Keeping a confidence, for example, often involves lying. When a reporter asked Congresswoman Mary Bono about her (and Cher’s) ex-husband Sonny’s prescription drug problem and other embarrassing issues, she felt obliged to tell the truth. Cher is said to be very angry that Mary just couldn’t bring herself to lie to protect Sonny’s reputation in death. Would that have been morally wrong? Mary Bono admitted that perhaps she should have refused to answer some of the questions. But sometimes merely refusing to answer a question is not enough, is it?

“Did Sonny have a drug problem?”

“I prefer not to answer that.”

That is the same as saying yes, so to avoid giving an affirmative answer, she would need to have looked the reporter in the eye and lied through her teeth.

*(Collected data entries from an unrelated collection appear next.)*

Computed values

Calculations on bis(ethylcyclopentadienyl)ruthenium adsorbed on a full inhibitor layer of acetic acid (bound by AcOH + OH* → C2H3O2* + H2O; 5.6 per nm²) on Cu2O(100) with bridging OH at an areal density of 5.6/nm², standing in for copper's native oxide (at a gas pressure of 10 Pa, in a 1.43 nm² simulation cell) with transition-state theory on rev-vdW-DF2//r²SCAN+rVV10 (remark: not checked against measurements; with estimated vibrations) yield a log10 of the equilibrium fractional coverage of the molecular (non-dissociated) precursor state at 250 °C, ignoring its reactions of -9.9.
Calculations on a wurtzite Al0.67Sc0.33N(0001) capacitor with short-circuited Pt(111) electrodes (8 cation planes thick, ordered alloy with zigzag chains of the rarer cation, fcc Pt strained to fit the film, abrupt single-domain model, with 1/3 N added for each outermost cation at its top interface, at the bottom electrode) with r²SCAN+rVV10 (remark: this method missed its lab check; includes any change in the interface's bonding) yield a change in the interfacial barrier EC − EF on ferroelectric switching (P away from minus toward the electrode) of -0.31 eV, a change in electron Schottky barrier height on polarization reversal, scaled to a thick film (P away from minus toward the electrode) of -0.31 eV and an effective screening length of the metal–ferroelectric interface of -0.013 Å.
With r²SCAN+rVV10, we obtain for the surface obtained from bare amorphous HfO2 by removing 7.5 O per nm² and filling the vacated sites with S (in-plane supercell area: 1.20 nm2) (remark: a rebuilt layer, which a real surface needn't reach; from a provisional projection; one patch of a glass that a learned potential made; the slab may be too thin) an average ICOHP per intact Hf–O backbond prior to modification, for raised surface Hf coordinated to 3 added S of -5.80 eV and a bond-averaged ICOHP after modification between a lifted surface Hf bound to 3 added S and the O neighbours to which it is still back-bonded of -6.59 eV.
With r²SCAN+rVV10, we obtain for the reaction Mo(CO)6 → Mo(CO)5* + CO on TiN(111) covered by a complete O layer continuing the N sublattice, with H on one third of the O atoms (0.93 nm² periodic slab model) (remark: this method missed its lab check on barriers; the saddle may be that of another motion) an Ea from the adsorbed state of 1.33 eV and an ETS − E(separated reactants) of 0.80 eV.
Calculations on bis(cyclopentadienyl)ruthenium adsorbed on a full inhibitor layer of ethanol (bound by EtOH → C2H5O* + ½ H2; 4.7 per nm²), less one molecule per cell, on bare Cu(111) (1.48 nm² cell, gas at 10 Pa) with transition-state theory on rev-vdW-DF2//r²SCAN+rVV10 (remark: not checked against measurements; with estimated vibrations) yield a log10 of the equilibrium fractional coverage of the molecular (non-dissociated) precursor state at 250 °C, ignoring its reactions of -8.6.
Calculations on CH3CH2CH2CH3 adsorbed on Ru(10-11) with detailed balance with unit sticking on r²SCAN+rVV10//rev-vdW-DF2 (remark: the same calculation in rev-vdW-DF2 missed its lab check on binding energies) yield a base-10 logarithm of the desorption rate constant in s⁻¹ at 200 °C of 7.7, a base-10 logarithm of the desorption rate constant in s⁻¹ at 300 °C of 9.0 and a base-10 logarithm of the desorption rate constant in s⁻¹ at 400 °C of 10.0.
Calculations on the exit-channel complex of the protolysis MoF6(g) + H2O2(g) → Mo(OOH)F5(g) + HF(g) (multiplicity = 1) with ωB97X-D3(BJ) yield a length of the Mo–F bond that is cleaved in the reaction of 3.67 Å, a Mayer bond order of the Mo–F bond broken in the reaction of 0.02, a length of the H–O bond that is cleaved in the reaction of 3.08 Å, a Mayer bond order of the H–O bond broken in the reaction of 0.00, a d(Mo–O) for the bond formed by the reaction of 1.91 Å and a Mayer bond order of the Mo–O bond formed in the reaction of 1.49.
Calculations on [Sn(HO2)2(OH)4]²⁻ dissolved in water (octahedral, singlet, ligand bound by 2 O, protonated at O ×2; ligand, in any protonation state: peroxide) with ωB97M-V/SMD//B3LYP-D4 with no outer waters yield a lowest Wiberg bond order from Sn to the ligand's O of 0.39, a highest Wiberg bond order from Sn to the ligand's O of 0.45, a minimum tin–hydroxide Wiberg bond index of 0.48 and a max Wiberg BO for Sn–hydroxo bonds of 0.55.
Calculations on an O atom (in C7H12HfNO2; bonded to H, O and Hf; donating an H bond to O) of the adsorbed product of the step O-Hf(C5H5)(NMe2)2* + H2O2 → O-Hf(C5H5)(NMe2)(OOH)* + HNMe2 (earlier: HfCp(NMe2)3 binds at O-H and loses NMe2 as HNMe2) on (101) face of alpha-cristobalite SiO2 carrying 4.9 hydroxyls per square nanometre as single silanols (coverage = 0.61/nm2) with r²SCAN+rVV10 (remark: the product may have lower forms) yield a length of the O–H bond of 1.00 Å, a d(O–O) of 1.48 Å, a length of the O–Hf bond of 2.23 Å, a H···O distance of the donated hydrogen bond of 1.62 Å and a vertical distance above the highest heavy atom of the adsorbate-free surface of 1.9 Å.
With LAK ΔSCF on r²SCAN geometries, we obtain for a Ga atom (neighbours O at 1.87, 1.95, 1.95 and 1.98 Å; H at 1.72 Å; nearest metal Zn at 2.90 Å; 1.72 Å from the defect) at interstitial H (charge -1; as H on metal; nearest metals Ga at 1.7 Å, In at 1.9 Å, Zn at 2.7 Å, In at 3.1 Å and Zn at 3.2 Å) in amorphous In-Ga-Zn oxide (In:Ga:Zn = 1:1:2) (remark: not checked against measurements; a learned potential made the glass; usually not the lowest form at this charge; without the cell's charged background, about 0.2 eV higher per unit of positive charge) a Ga 2p core-level binding energy shift relative to the Ga average in the defect-free film of 0.03 eV.
Calculations on layered hexagonal AlN alloyed with Y (16.7% of the cation sublattice), flat layers imposed (εxx = εyy = +1% referred to the wurtzite phase's (0001) plane, one SQS realization, Al40Y8N48) with PBEsol (remark: not checked against measurements) yield a cell parameter a of 3.263 Å and a c of 4.567 Å.
Calculations on the gas-phase dissociation [CuBr]2 → CuBr + CuBr with ωB97M-V//ωB97X-D3(BJ) (remark: not checked against measurements) yield a bond strength (BDE, 0 K) of 2.26 eV.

I can remember several occasions in my own life in which I have been asked direct questions about other people where, had I not lied, I would have given the questioners information that was not mine to share. Indeed, had I even hesitated before answering, that would have violated confidences. I didn’t. I told downright lies. And I am quite sure that I did the right thing, and that not lying would have been very, very wrong. Moreover, I personally would think twice about trusting anyone who does not share my view that lying is not always wrong, and sometimes the only moral course. I might end up with a friend like Mary Bono.

The British Parliament has quite an obsession about ministers “not lying to Parliament.” But even they make exceptions—one of them being where a lie is necessary to protect a legitimate secret. For instance, on one famous occasion when a British spy was arrested in Moscow on spying charges, and the Minister was asked about it in Parliament, he lied, saying indignantly that the man was just an innocent businessman. Later, when the truth emerged, no one called for the Minister’s resignation. No one said he should have been a little less indignant in his denial. That would have been insane, wouldn’t it?

A President who would strictly never lie or deliberately mislead anyone would probably be committing treason the moment he started negotiating with any foreign power. Civil servants who wouldn’t lie would violate their oath under the Official Secrets Act. A company employee who would never lie might destroy years of hard work by her colleagues who trusted her.

Lying is sometimes not merely not wrong, but right.

Of course there are many circumstances under which it is indeed wrong to lie. Perhaps the most important of these is when parents or other trusted adults (including politicians!) are talking to children, especially about issues of morality. Children are trying to build up a good set of moral theories. They have a right to be told the truth about morality. It is wrong to mislead them about their parents’ real values and beliefs. It is wrong to mislead them about right and wrong. Henry Hyde did the wrong thing when he used that particular argument.